Photo Credit: Karen Warren/Houston Chronicle |
With the recent news of the Astros stealing signs during not only the 2017 regular season, but also the 2017 ALCS, it’s only normal for us fans to feel cheated. The official report from MLB amounted to nine pages of actions against the Astros, including:
- “The media reports alleged that the Astros stole signs using a camera fixated on the catcher’s signs, a monitor with a live feed in the tunnel between the dugout and the clubhouse, and by banging garbage cans nearby to relay the signs to the hitter.”
- By the 2017 postseason, “the club continued using their systems to steal signs during the postseason, even after all 30 clubs were warned that September to not use electronics improperly to steal signs.”
- Then the Astros’ bench coach in 2017, "[Alex] Cora was involved in developing both the banging scheme and utilizing the replay review room to decode and transmit signs. Cora participated in both schemes, and through his active participation, implicitly condoned the players' conduct.” Cora has been fired by the Boston Red Sox organization for participation in a similar sign-stealing scandal during the 2018 season as well as for his involvement with the Astros in 2017.
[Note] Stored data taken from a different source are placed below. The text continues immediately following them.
Estimates, from a fitted model

Each compound, then its ML-estimated electron effective mass [m₀]
MgSnAs2 (space group I-42d), 0.081
InGaSrO4, 0.328
Eu₀.₈₄Ge₀.₁₆Se, 0.355
GaO₅ScZn₂, 0.369
AuCu₂InO₅, 2.09
FeInO₄Sr, 6.4
AuBr₄Tl, 1.55
BrSeTb, 0.77
Zn₀.₁₁₅Cd₁.₀₃₅In₁.₇Sn₀.₁₅O₄, 0.216
As₄Se₁₀, 0.51
GePb4Br4O4, 0.433
Sr2Cr2CO6, 2.97
Cd1.15In1.7Sn0.141P0.009O4, 0.224
BeK2Cl4, 0.467
BePRb, 0.454
Zn₀.₉₅Cd₀.₀₅Se, 0.141
B₂Rb₂Te₇, 0.63
In3AlN4, 0.134
Cs2ReBr6, 1.58
BGaSb₂, 0.230
Cr₂MgSe₄ (space group Fd3̄m), 0.482
CdSe₂Tl₂, 0.291
CaAl2Ge2O8 (space group P21/c), 0.463
Ba₆S₈Zr, 1.09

- Astros’ manager AJ Hinch “went so far as to damage monitors”, but ultimately still allowed the scheme to play out under his watch without reporting it to the league.
While MLB can’t turn back the clock to the 2017 ALCS, the Yankees have a right to feel cheated considering all of the evidence listed in the report. Not to mention, former Yankees’ skipper Joe Girardi had his suspicions at the time, and no one at MLB really took them seriously.
“I wasn’t shocked,” Girardi told NorthJersey.com back in December 2019. “We had to try to put in a lot of things to try to combat certain things. You know, word gets around.”
Of course, the question of whether or not Girardi deserved to be stripped of his employment following the 2017 postseason should be brought into the overall conversation surrounding this scandal. There is only so far a manager can go to manage against a cheating team.
Girardi wasn’t the only member of the 2017 squad to sound off; CC Sabathia, only recently filling his new role as a Yankees Special Adviser, had much to say on the subject.
"As everything's been coming out and the more facts that we get, it's getting frustrating, man, to sit here and know that late in my career I could've had a title, maybe '17 or maybe '18,” Sabathia told ESPN. “But we got cheated out of a team kind of doing something that's not within the rules of the game."
Of course, it’s impossible to predict how the 2017 ALCS would have played out under normal circumstances, and critics will say that the Yankees didn’t play their best baseball regardless of the opponent or the supposed cheating occurring from the opposing dugout. However, us fans will never know what could have been. If you’re anything like me, you won’t stop wondering anytime soon -- and, I’m willing to bet, neither will Girardi.